Credit Photo: Balsall Heath Forum

Balsall Heath is an inner-city district of Birmingham with a multi-ethnic population of about 15,000 and high levels of deprivation.

It is a confident community where people want to get involved when they are treated as part of the solution, not the problem. The process of neighbourhood planning was led by the Balsall Heath Forum with extensive public engagement throughout so that the plan reflected local people's needs and priorities.

Their Neighbourhood Plan sets out a programme of regeneration, including a new station to create better links with Birmingham Moor Street. Other key policies are:

  • Improvement of the seven local parks
  • Regeneration of the two high streets
  • 300 new homes
  • New town square and centre for local enterprises
  • Measures to reduce traffic and parking congestion

On 8th October 2015 the referendum on the plan was held. It received a 90% 'yes' vote from local residents making Balsall Heath the first place in Birmingham to vote in a neighbourhood plan.

Woodcote is a village in the Chilterns in an area of Outstanding Natural Beauty. Like many English villages, expensive detached houses have priced younger owners out of the market.

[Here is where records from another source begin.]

First-principles data

Substitutional Cd on the In site (CdIn) (next to 1 In and 3 Se) in In2GaSe3 (#12) (site fraction 1/12) was studied in rVV10, where its ΔE_sub equals 0.7 eV.
Co2PtNiAl2 (#99) was studied in vdW-DF2 (remark: doubtful: it includes the strain energy of another functional's geometry), where its heat of formation equals -0.4 eV/atom.
Within MS-B86bl, a 2D slab of V3S2 (#139) (2L) is found to have a WF of 4.1 eV.
A (001) slab of NiPt (thickness ≈ 8 Å, Ru substituted for the outermost Ni) was studied in HSE06 (remark: doubtful), where its total magnetic moment per atom equals 1.0 μ_B/atom.
A (0 1 0) slab of Ta3V2Mo3 (#71) (thickness t = 6.7 Å) was studied in r2SCAN+SOC (remark: doubtful: it includes the strain energy of another functional's geometry), where its surface energy γ equals 2.9 J m-2.
Within LDA, Ge4Sn2SeTe5 (#8) (remark: doubtful: the cells may differ in a second way, such as a distortion that only some of them made, so their differences needn't come from the stated change) is found to have an electron effective mass of 0.15 mₑ.
As7P (#1) was studied in r2SCAN+D3(BJ), where its heat of formation equals 0.0 eV/atom.
Within optB88-vdW, a neutral Ga antisite on the In site (GaIn) (site 1 of 5) in In5Ga3Te4Se4 (#8) (vs. pure elements, 48 atoms/cell) (remark: doubtful: it includes the strain energy of another functional's geometry) is found to have a ΔEf of 0.0 eV.
Substitutional F on the C site (FC) (next to 2 Hf, 1 Mo and 3 Zr) in HfZr2MoC4 (#2) (site fraction 1/16) was studied in HSE06, where its electronic density of states near the Fermi level (within about 0.4 eV) equals 0.186 states/eV per atom.
Within rMS-RPBEl, substitutional Ag on the Ti site (AgTi) in TiMo4 (#166) (site fraction 1/7) (remark: doubtful: it includes the strain energy of another functional's geometry) is found to have a ΔE_sub of 2.6 eV.
Pt2Te3 (R-3m) was studied in LDA, where its electronic density of states near the Fermi level (within about 0.4 eV) equals 0.362 states/eV per atom.
Within HISS+SOC, the (11-20) surface of SrSn2As2 (R-3m) (6.3 Å film) (remark: doubtful: it includes the strain energy of another functional's geometry) is found to have a surface energy γ of 0.5 J m-2.
The (010) surface of LaCuO3 (Pbcm) (12.6 Å film) was studied in HSE06, where its surface energy γ equals 1.0 J m-2.
Within TM, Rb2LiRhH6 (#164) (remark: doubtful: it includes the strain energy of another functional's geometry) is found to have a heat of formation of -0.4 eV/atom.
Experimentally, undoped Al2SiO5 (kyanite, P-1) has a band gap of 9.4 eV (300 K, normal-incidence specular reflectance). Sn substituting for Si (site 2 of 2) in kyanite (Al2SiO5) (P-1) (1 in 4) was studied in HSE06, where its computed largest eigenvalue gap in the neighborhood of the Fermi level equals 6.030 eV and its computed E_LUMO − E_HOMO equals 6.030 eV.
Substitutional Na on the Zn site (NaZn) in LiNbO3-type ZnGeO3 (#161) (site fraction 1/8) was studied in MACE-MPA-0 (machine-learned potential), where its ΔE_sub equals 0.5 eV.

## MgRh4Zn2Al in P4/mmm
r²SCAN results
states at the Fermi level: 0.37 per eV per atom

## Na₆SrCl₈ in Fm3̄m
r2SCAN+rVV10 results
mean Bader basin volume (Na): 9.2 Å³
mean Bader basin volume (Sr): 17.5 Å³
mean Bader basin volume (Cl): 35.4 Å³

## Y₇In₃N₂ in Cmmm
r²SCAN results
formation energy: -1.05 eV/atom

## CoTeS in P3m1
r2SCAN+rVV10 results
states at the Fermi level: 0.46 per eV per atom

## Sr₂NiHfS₅ in Cmc2₁
r²SCAN results
mean Bader charge (Sr): 1.55 e
mean Bader charge (Ni): 0.74 e
mean Bader charge (Hf): 2.25 e
mean Bader charge (S): -1.22 e

## LaPdZn4 in Pmma
r²SCAN results
quadrupole coupling size (Pd): 165 MHz
highest NQR line (Pd): 47.9 MHz

## CuMg₂F₆ in P4₂/mnm
r2SCAN+U results
energy above hull: 16 meV/atom
density: 3.81 g/cm³

## Y₃Ir₂In₄ in P6̄
r²SCAN results
states at the Fermi level: 0.57 per eV per atom

## C₁₀H₁₄AuF₃N₅O₂P in P1̄
r2SCAN+rVV10 results
mean Bader charge (F): -0.68 e

## YPd₄In₃ in P4/mmm
r²SCAN results
interband ε2 (3 eV): 9.0
interband ε2 (5 eV): 6.0

## MgTi₂Rh₅B₂ in P4/mbm
r²SCAN results
mean Bader basin volume (Mg): 4.8 Å³
mean Bader basin volume (Ti): 9.9 Å³
mean Bader basin volume (Rh): 17.8 Å³
mean Bader basin volume (B): 6.9 Å³

## Ca2GaSi in Amm2
r²SCAN results
resistivity times mean free path along worst axis: 96.2 ×10⁻¹⁶ Ω m²

## C₁₈H₁₆CoN₆O₂S₂ in P1̄
r2SCAN+rVV10 results
hole mass (along [111]): 3.5 m_e
hole mass (at 16° from a): 48 m_e

## NaRa₄Sb₃O₁₂ in Im3̄m
r²SCAN results
volume: 14.9 Å³/atom

## La₂MnNiSi₄ in Amm2
r²SCAN results
largest spin moment within a sphere: 3.37 μB

## Eu₅Si₃H in I422
r²SCAN results
volume: 25.1 Å³/atom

Computed values

| compound | space group | system | method | remark | A_iso(¹¹⁵In) [MHz] | ¹¹⁵In dipolar hyperfine coupling T (A∥ = A_iso + 2T) [MHz] |
|---|---|---|---|---|---|---|
| bixbyite In2O3 | Ia-3 | Ga on In's site, charge +1, spin 1/2, on the In site with 6 O at a mean 2.18 Å, about C1 symmetry, nucleus: In with 6 O at 2.12 to 2.32 Å, 4.85 Å from the atom with the most spin | PBEsol on HSE06 geometries | the isotropic part lacks core polarization | -74.5 | 2.51 |
| InGaZnO4 | P2/m | Si on Ga's site next to a vacancy of In, Ga and Zn ordered in rows, charge -1, spin 1/2, on the In site with 6 O at a mean 2.19 Å, about C1 symmetry, nucleus: In with 6 O at 2.09 to 2.25 Å, 2.24 Å from the atom with the most spin | PBEsol on HSE06 geometries | the isotropic part lacks core polarization | -80.7 | -1.73 |
| zinc-blende InP | - | point defect V_In, charge -1, spin 1, about C2v symmetry, nucleus: In with 4 P at 2.56 Å, 4.8 Å from the atom with the most spin, mean of 6 alike | HSE | a lower, rearranged state exists; the ground state is unsure; the isotropic part lacks core polarization | -6.93 | -0.19 |
| diamond cubic Si | Fd-3m | In on Si's site next to a vacancy of Si, charge -1, spin 1, about D3d symmetry, nucleus: In with 6 Si at 2.83 to 2.85 Å, part of the defect, 2.83 Å from the atom with the most spin | DD-PBE0 on HSE06 geometries | the isotropic part lacks core polarization | -255 | 2.34 |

orthorhombic SiAs2, neutral Si monovacancy, site 4h at 0.19 0.76 0.5, Si-rich | r2SCAN+rVV10 (remark: ends as As on Si's site beside a vacancy of As) | variation of the total magnetic moment 0.0 μ_B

| compound | symmetry | theory | calculated band-gap energy [eV] |
|---|---|---|---|
| rhombohedral Ba2NH | R-3m | DD-r2SCANH with spin-orbit coupling | 2.26 |
| rhombohedral Ra2AcSbO6 | R-3 | HSE | 5.02 |
| tetragonal CsCu2As | I41/amd | HSE | 2.03 |
| orthorhombic Na2SiO3 | Cmc21 | r2SCANh | 5.54 |
| LaMoAsH | P4/nmm | r²SCAN | 0.00 |
| orthorhombic CuIrO4 | Cmmm | r²SCAN | 0.00 |
| monoclinic CsRbPa2Se6 | P21/m | HSE | 2.32 |
| rhombohedral Si3As4O12 | R3 | GGA-PBE | 4.85 |
| rhombohedral RaPbBr4 | R-3m | HSE | 4.56 |
| RbCN | R3m | HSE | 6.59 |
| orthorhombic KCrCl3 | Pnma | r²SCAN | 0.00 |
| orthorhombic KCuThSe3 | Cmcm | r²SCAN | 1.95 |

In September 2011 in a parish meeting with over 250 residents in attendance, 15 volunteers formed a group to research and write a neighbourhood plan for the area. They identified 6 topic areas to focus on:

  • Housing
  • Housing sites
  • Design
  • Community wellbeing
  • Traffic & transport
  • Employment & Local economy

The group undertook a large programme of consultation, with large scale community events, workshops, drop-ins and a questionnaire. The results formed part of the evidence base for their plan. Housing is a particular focus, with guidelines to ensure the needs of the whole community were met.

At the referendum on 3 April 2014, 91% of people voted 'yes' to the plan. As a result of creating the neighbourhood plan, community opposition to development has turned into support, as it reflects the needs of the community and gives them a voice in what happens in their area.